Getting Started in Sitia

I went to a cafe at the harbor for koulouri and coffee. I had my map and my Blue Guide so I could make plans. The locals were also making their plans.

Two local men having coffee and cigarettes at a cafe along the waterfront in Sitia.
Pillar with several funeral notices, at night along a street in Sitia.

More funeral notices! These were on a post by the parking lot near the harbor.

I would visit some sites within 10 kilometers of Sitia. First to Kato Episkopi and then to a Minoan villa, not a "cottage" as Google Maps calls it, near the village Zou.

Kato Episkopi

On my way from Ierapetra to Sitia I had visited Apano Episkopi or Απάνω Επισκοπή, a mountain village that was the seat of the Roman Catholic bishop during the time that Crete was ruled by the city-state of Venice.

Now I was going to Kato Episkopi or Κάτο Επισκοπή, the seat of the Diocese during the Byzantine period and continuing on into the time of Venetian rule. Greek Orthodox of course, as this had been the Byzantine Empire.

Apano Episkopi = Upper Diocese
Kato Episkopi = Lower Diocese

This village is about 400 meters on a side. The church of Agios Georgios is at the center.

Church of Saint George in Kato Episkopi.
Church of Saint George in Kato Episkopi.

This is now the diocese of Piskokefalo. A schedule lists the parish services at 7 AM on every day other than Sunday. Monday and Tuesday are here at Agios Georgios, I believe that the Monday service is dedicated to Georgios. Then Wednesday at Profiti Ilia (the Prophet Elias), Thursday at Archangel Mikhail, Friday at Panagia Itarka, and Saturday at the chapel at the Piskokefalo cemetery.

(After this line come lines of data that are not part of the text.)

DFT results

Calculations on MgCd2SeSTe [Cm] with r²SCAN+SOC yield an electron effective mass m* of 0.16 m_e. Calculations on MgZn2SeTe2 [P3m1] with revTPSS yield an atomic volume of 28.0 A^3/atom. With vdW-DF2, we obtain for Rb2V2Br5Cl [Amm2] (remark: not the ground state) a formation energy per atom of -1.57 eV atom⁻¹. Calculations on Li6YLuAs4 [C2/m] ((100) biaxial strain, ε = +1%) with r2SCAN yield a computed VBM–CBM gap of 0.47 eV. Calculations on Cu2HgSnSe3Te [Cm] (-1.5% equibiaxial strain in (010), other strain components zero) with r2SCAN yield a N(E) within ~0.2 eV of E_F of 0.054 states/eV per atom, an energy relative to the unstrained structure of 4.953 meV atom⁻¹ and a direction-averaged in-plane stress σ_ip (positive for tension) of -2.100 GPa. Calculations on GaTaO4 [F-43m] with MACE-MPA-0+D3(BJ) (machine-learned potential) yield an atomic volume of 25.5 A^3/atom. With PET-OMAD-S (machine-learned potential), we obtain for In4AlP4Sb [Imm2] (uniaxial ε_[010] = +1.5%, ε_⊥ = 0) an energy relative to the unstrained structure of 1.817 meV atom⁻¹ and an applied uniaxial stress (σ > 0 for tension) of 1.492 GPa. With DD-RSH-CAM, we obtain for MgGeSb2O8 [C2/m] a computed VBM–CBM gap of 4.16 eV. Calculations on RhCu2Al4 [Cmmm] with r2SCAN yield a N(E) within ~0.2 eV of E_F of 0.228 states/eV per atom. Calculations on Zr2PdCu3In2 [P-4m2] with r2SCAN yield a ρ(300 K) of 19.5 μΩ-cm. With HISS, we obtain for ordered Si0.125Ge0.875 [P-4m2] (uniaxially strained by -2% along [110]) a computed smallest direct gap of 1.290 eV, an energy relative to the unstrained structure of 3.313 meV atom⁻¹ and an applied uniaxial stress (σ > 0 for tension) of -2.378 GPa. With PBEsol, we obtain for ScHfGe4 [Pm] an atomic volume of 17.5 A^3/atom. With r²SCAN+D3(BJ), we obtain for TeAsI [P3m1] (remark: without LO-TO splitting) a top zone-centre optical mode of 218 cm^-1. Calculations on Ge2Si3 [R-3m] with HSE06 (remark: doubtful: it includes the strain energy of another functional's geometry) yield a formation energy per atom of 0.02 eV atom⁻¹. With SevenNet-0 (machine-learned potential), we obtain for MnMoN2 [P63/mmc] (remark: not the ground state) a min. optical phonon freq. at Γ (imag. as negative) of -124.8 cm^-1. Calculations on SrMgCu2Hg2 [P-3m1] with r2SCAN yield a min. optical phonon freq. at Γ (imag. as negative) of 50.60 cm^-1. With LDA, we obtain for delta-TiN ((111) biaxial strain, ε = -2.4%) a basal-plane ρλ of 5.677 10⁻¹⁶ Ω m², a c-axis resistivity–mean free path product of 6.060 10⁻¹⁶ Ω m², an energy relative to the unstrained structure of 21.70 meV atom⁻¹ and a direction-averaged in-plane stress σ_ip (positive for tension) of -16.06 GPa. Calculations on Mg2SnSe4 [I-42m] with HSE06 yield a formation energy per atom of -0.96 eV atom⁻¹. Calculations on In4AsBi3 [Pmm2] with PBEsol yield a formation energy per atom of 0.01 eV atom⁻¹. With LDA, we obtain for chalcopyrite In0.5Ga0.5P [I-42d] a relative energy E_rel (reference: P-4m2 structure) of -13.48 meV atom⁻¹. With r2SCAN, we obtain for NaRuO3 [P21/m] a N(E) within ~0.2 eV of E_F of 0.306 states/eV per atom, a spin polarization around the Fermi energy of 99.99 % and a largest local spin magnetic moment μ_spin of 0.489 μ_B. Calculations on AlSe [Immm] with LDA yield an atomic volume of 19.4 A^3/atom. Calculations on HfCo2Au [P4/mmm] with BEEF-vdW yield a formation energy per atom of -0.26 eV atom⁻¹. With PBEsol, we obtain for NaRhSe2 [P-3m1] a computed VBM–CBM gap of 0.52 eV. Calculations on CsCdZn3As3 [Pmm2] with r²SCAN+rVV10 yield an atomic volume of 24.0 A^3/atom. Calculations on Ir4Cu [I4/m] with r²SCAN+D3(BJ) yield a N(E) within ~0.4 eV of E_F of 0.861 states/eV per atom. In the lab, HBr (Cmc21) at ambient pressure shows a volume of 23.36 Å³/atom (diffraction). With rVV10, we obtain for HBr phase III (under 1 GPa pressure) an atomic volume of 19.6 A^3/atom. In experiments on unstrained TaPd2 (Immm), the volume is 15.36 Å³/atom (diffraction). With rVV10, we obtain for TaPd2 [Immm] (uniaxially strained by -1.5% along [001]) an atomic volume of 16.2 A^3/atom. With HSE06, we obtain for Al7As2Sb5 [R3m] a computed smallest direct gap of 1.106 eV. Calculations on LaGaTeSe [Pmc21] with r2SCAN yield an atomic volume of 27.1 A^3/atom. With PBEsol, we obtain for NaLiAl2Se4 [I-4] a min. optical phonon freq. at Γ (imag. as negative) of 61.08 cm^-1, a mean high-frequency relative permittivity of 4.936, a static refractive index n(0) averaged over directions of 2.222 and a birefringence (n_e − n_o) of 0.021. Calculations on CaZn4Te5 [I-4m2] with PET-OMAD-S (machine-learned potential) yield a min. optical phonon freq. at Γ (imag. as negative) of 12.55 cm^-1.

formula	space group	system	functional	remark	result
GeSc4SiTe2	P2/m	-	r2SCAN	-	density ρ 4.763 g/cm^3; average distance from each atom to its closest neighbor 2.796 Å; length of lattice vector a 6.939 Å; b 4.007 Å; unit-cell edge length c 7.106 Å; lattice parameter β (conventional cell) 109.0 degrees
S2Se2TiV	P-3m1	-	rVV10	-	density ρ 4.413 g/cm^3; average distance from each atom to its closest neighbor 2.484 Å; length of lattice vector a 3.426 Å; unit-cell edge length c 11.88 Å; mean bond length between the Ti site and its 6 nearest neighbours 2.443 Å
Ag2Cu2InMgSc2	P-4m2	-	r2SCAN	-	density ρ 6.746 g/cm^3; average distance from each atom to its closest neighbor 2.821 Å; mean bond length between the Mg site and its 8 nearest neighbours 2.811 Å
CaO4V2	Fd-3m	-	r2SCAN	-	density ρ 4.075 g/cm^3; average distance from each atom to its closest neighbor 2.061 Å; length of lattice vector a 8.756 Å; mean bond length between the V site and its 6 nearest neighbours 2.043 Å
Hg2Pb3Te5	R-3m	-	r2SCAN	-	density ρ 8.570 g/cm^3; average distance from each atom to its closest neighbor 3.156 Å; length of lattice vector a 4.517 Å; unit-cell edge length c 54.64 Å; mean bond length between the Hg site and its 6 nearest neighbours 3.102 Å
HfPtSe6V	P3m1	-	rev-vdW-DF2	-	density ρ 7.480 g/cm^3; average distance from each atom to its closest neighbor 2.573 Å; length of lattice vector a 3.663 Å; unit-cell edge length c 17.16 Å; mean bond length between the Hf site and its 6 nearest neighbours 2.661 Å
Br5Cs2Li2Na	P-1	-	PBEsol	-	density ρ 3.533 g/cm^3; average distance from each atom to its closest neighbor 2.773 Å; length of lattice vector a 8.407 Å; b 9.623 Å; unit-cell edge length c 9.714 Å
BaGeSi	P213	-	r2SCAN	-	density ρ 4.949 g/cm^3; average distance from each atom to its closest neighbor 2.800 Å; length of lattice vector a 6.836 Å; mean bond length between the Ge site and its 3 nearest neighbours 2.500 Å
Pt3Sn	Fm-3m	-	PBEsol	-	density ρ 17.95 g/cm^3; average distance from each atom to its closest neighbor 2.765 Å; length of lattice vector a 6.386 Å; mean bond length between the Pt site and its 8 nearest neighbours 2.765 Å
In5AlN4Sb2	P3m1	-	r2SCAN	-	density ρ 6.247 g/cm^3; average distance from each atom to its closest neighbor 2.204 Å; length of lattice vector a 3.353 Å; unit-cell edge length c 24.60 Å; mean bond length between the Sb site and its 4 nearest neighbours 3.232 Å
GePTe2Zr2	P-4m2	-	r2SCAN+D3(BJ)	-	density ρ 6.542 g/cm^3; average distance from each atom to its closest neighbor 2.786 Å; length of lattice vector a 3.712 Å; unit-cell edge length c 9.972 Å; mean bond length between the P site and its 8 nearest neighbours 2.694 Å
La3Zn4Si2	P-62m	-	r2SCAN	-	density ρ 6.130 g/cm^3; average distance from each atom to its closest neighbor 2.875 Å; length of lattice vector a 7.185 Å; unit-cell edge length c 4.449 Å; mean bond length between the La site and its 15 nearest neighbours 3.380 Å
Hf2Pd9Pt3Sc2	Cm	-	r2SCAN	-	density ρ 13.08 g/cm^3; average distance from each atom to its closest neighbor 2.796 Å; length of lattice vector a 7.955 Å; b 7.956 Å; unit-cell edge length c 8.916 Å; lattice parameter β (conventional cell) 116.4 degrees
Ba2CaO9Ru3	R-3m	-	r2SCAN	-	density ρ 6.370 g/cm^3; average distance from each atom to its closest neighbor 2.147 Å; length of lattice vector a 5.659 Å; unit-cell edge length c 21.49 Å; mean bond length between the Ca site and its 12 nearest neighbours 2.845 Å
OF2	Fm-3m	-	r2SCAN+D3(BJ)	doubtful	density ρ 3.105 g/cm^3
Hg2SSe2Zn	Cmc2_1	-	PBEsol	-	density ρ 7.171 g/cm^3; average distance from each atom to its closest neighbor 2.444 Å; length of lattice vector a 12.49 Å; b 7.193 Å; unit-cell edge length c 6.767 Å; mean bond length between the Zn site and its 4 nearest neighbours 2.390 Å
Nb8Ru3Cu5	P4mm	-	r2SCAN	-	density ρ 9.200 g/cm^3; average distance from each atom to its closest neighbor 2.643 Å; length of lattice vector a 4.557 Å; unit-cell edge length c 11.86 Å; mean bond length between the Nb site and its 14 nearest neighbours 2.932 Å
Cu4HgSn	C2/m	-	r2SCAN	-	density ρ 10.59 g/cm^3; average distance from each atom to its closest neighbor 2.600 Å; length of lattice vector a 9.246 Å; b 3.226 Å; unit-cell edge length c 6.436 Å; lattice parameter β (conventional cell) 110.4 degrees
Ge3Nb4	I4/mmm	-	r2SCAN	-	density ρ 8.283 g/cm^3; average distance from each atom to its closest neighbor 2.761 Å; length of lattice vector a 3.464 Å; unit-cell edge length c 19.70 Å; avg. 1NN shell distance (Ge site) 2.957 Å
FeLa2NiRu2	C2/m	-	r2SCAN	-	density ρ 9.112 g/cm^3; average distance from each atom to its closest neighbor 2.688 Å; length of lattice vector a 8.867 Å; b 5.549 Å; unit-cell edge length c 5.052 Å; lattice parameter β (conventional cell) 119.3 degrees
MgNa2S3SeZr	C2/m	C2/m ordering, 44% unlike pairs	HSE06	-	density ρ 3.352 g/cm^3; average distance from each atom to its closest neighbor 2.653 Å; length of lattice vector a 13.12 Å; b 7.626 Å; unit-cell edge length c 7.978 Å; lattice parameter β (conventional cell) 123.3 degrees
N2SiTi4Zr	P-6m2	-	r2SCAN	-	density ρ 5.158 g/cm^3; average distance from each atom to its closest neighbor 2.271 Å; length of lattice vector a 3.007 Å; unit-cell edge length c 13.93 Å; mean bond length between the Zr site and its 12 nearest neighbours 3.084 Å
Hf3MgN	Pm-3m	-	r2SCAN	-	density ρ 10.87 g/cm^3; average distance from each atom to its closest neighbor 2.405 Å; length of lattice vector a 4.442 Å; mean bond length between the Hf site and its 2 nearest neighbours 2.221 Å
RuMoS4Cl	P4/nmm	-	rVV10	-	density ρ 3.593 g/cm^3; average distance from each atom to its closest neighbor 2.270 Å; length of lattice vector a 8.056 Å; unit-cell edge length c 5.137 Å; mean bond length between the Ru site and its 5 nearest neighbours 2.360 Å
ScSeF	P63mc	-	PBEsol	-	density ρ 4.588 g/cm^3; average distance from each atom to its closest neighbor 2.357 Å; length of lattice vector a 3.698 Å; unit-cell edge length c 8.734 Å; mean bond length between the Sc site and its 3 nearest neighbours 2.205 Å
NiZr3	Pm-3n	-	PBEsol	-	density ρ 7.353 g/cm^3; average distance from each atom to its closest neighbor 2.736 Å; length of lattice vector a 5.315 Å; mean bond length between the Zr site and its 14 nearest neighbours 3.088 Å
Ag2AsCuTe4	I-4	-	r2SCAN	-	density ρ 6.040 g/cm^3; average distance from each atom to its closest neighbor 2.614 Å; length of lattice vector a 6.323 Å; unit-cell edge length c 11.89 Å; mean bond length between the As site and its 4 nearest neighbours 2.659 Å
Li4RhO4	I4/m	-	r2SCAN	-	density ρ 3.469 g/cm^3; average distance from each atom to its closest neighbor 1.915 Å; length of lattice vector a 7.280 Å; unit-cell edge length c 3.516 Å; mean bond length between the Rh site and its 4 nearest neighbours 1.907 Å
F2Li2SSr2Te	P4mm	-	r2SCAN+rVV10	-	density ρ 4.110 g/cm^3; average distance from each atom to its closest neighbor 2.514 Å; length of lattice vector a 4.135 Å; mean bond length between the Sr site and its 4 nearest neighbours 2.480 Å
CsIBr	C2/m	C2/m order with 100% unlike pairs	HSE06	-	density ρ 3.546 g/cm^3; average distance from each atom to its closest neighbor 3.227 Å; length of lattice vector a 20.28 Å; b 7.025 Å; unit-cell edge length c 10.19 Å; lattice parameter β (conventional cell) 118.8 degrees
L10 MnPt	-	-	PBEsol	-	density ρ 14.94 g/cm^3; average distance from each atom to its closest neighbor 2.679 Å
ReMoPSb3	Cm	-	PBEsol	-	density ρ 9.897 g/cm^3; average distance from each atom to its closest neighbor 2.599 Å; length of lattice vector a 9.506 Å; b 3.517 Å; unit-cell edge length c 7.936 Å; lattice parameter β (conventional cell) 120.9 degrees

Schedule of services at Church of Saint George in Kato Episkopi.

Minoan Villa at Zou

Zou is a small village, but it appears on quality maps. The Minoan villa is above the road on the right, about 350 meters before you reach the first lane leading into Zou. I found a decent place to pull my car off the side of the road about 200 meters before reaching the site.

Path to the Minoan villa near Zou.
Entry to the Minoan villa near Zou.

The villa had a fine view over the valley.

View across the valley from the Minoan villa near Zou.

Given the age, this Minoan site is well preserved. The walls stand over a meter tall in places.

Minoan villa near Zou.

Nearby pits may have stored grain.

View across the valley from the Minoan villa near Zou.
View across the valley from the Minoan villa near Zou.

The inhabitants used a kiln to fire their own pottery.

Minoan villa near Zou.

Zou is visible from the site, a short distance further up the valley.

View up the valley toward Zou from the nearby Minoan villa.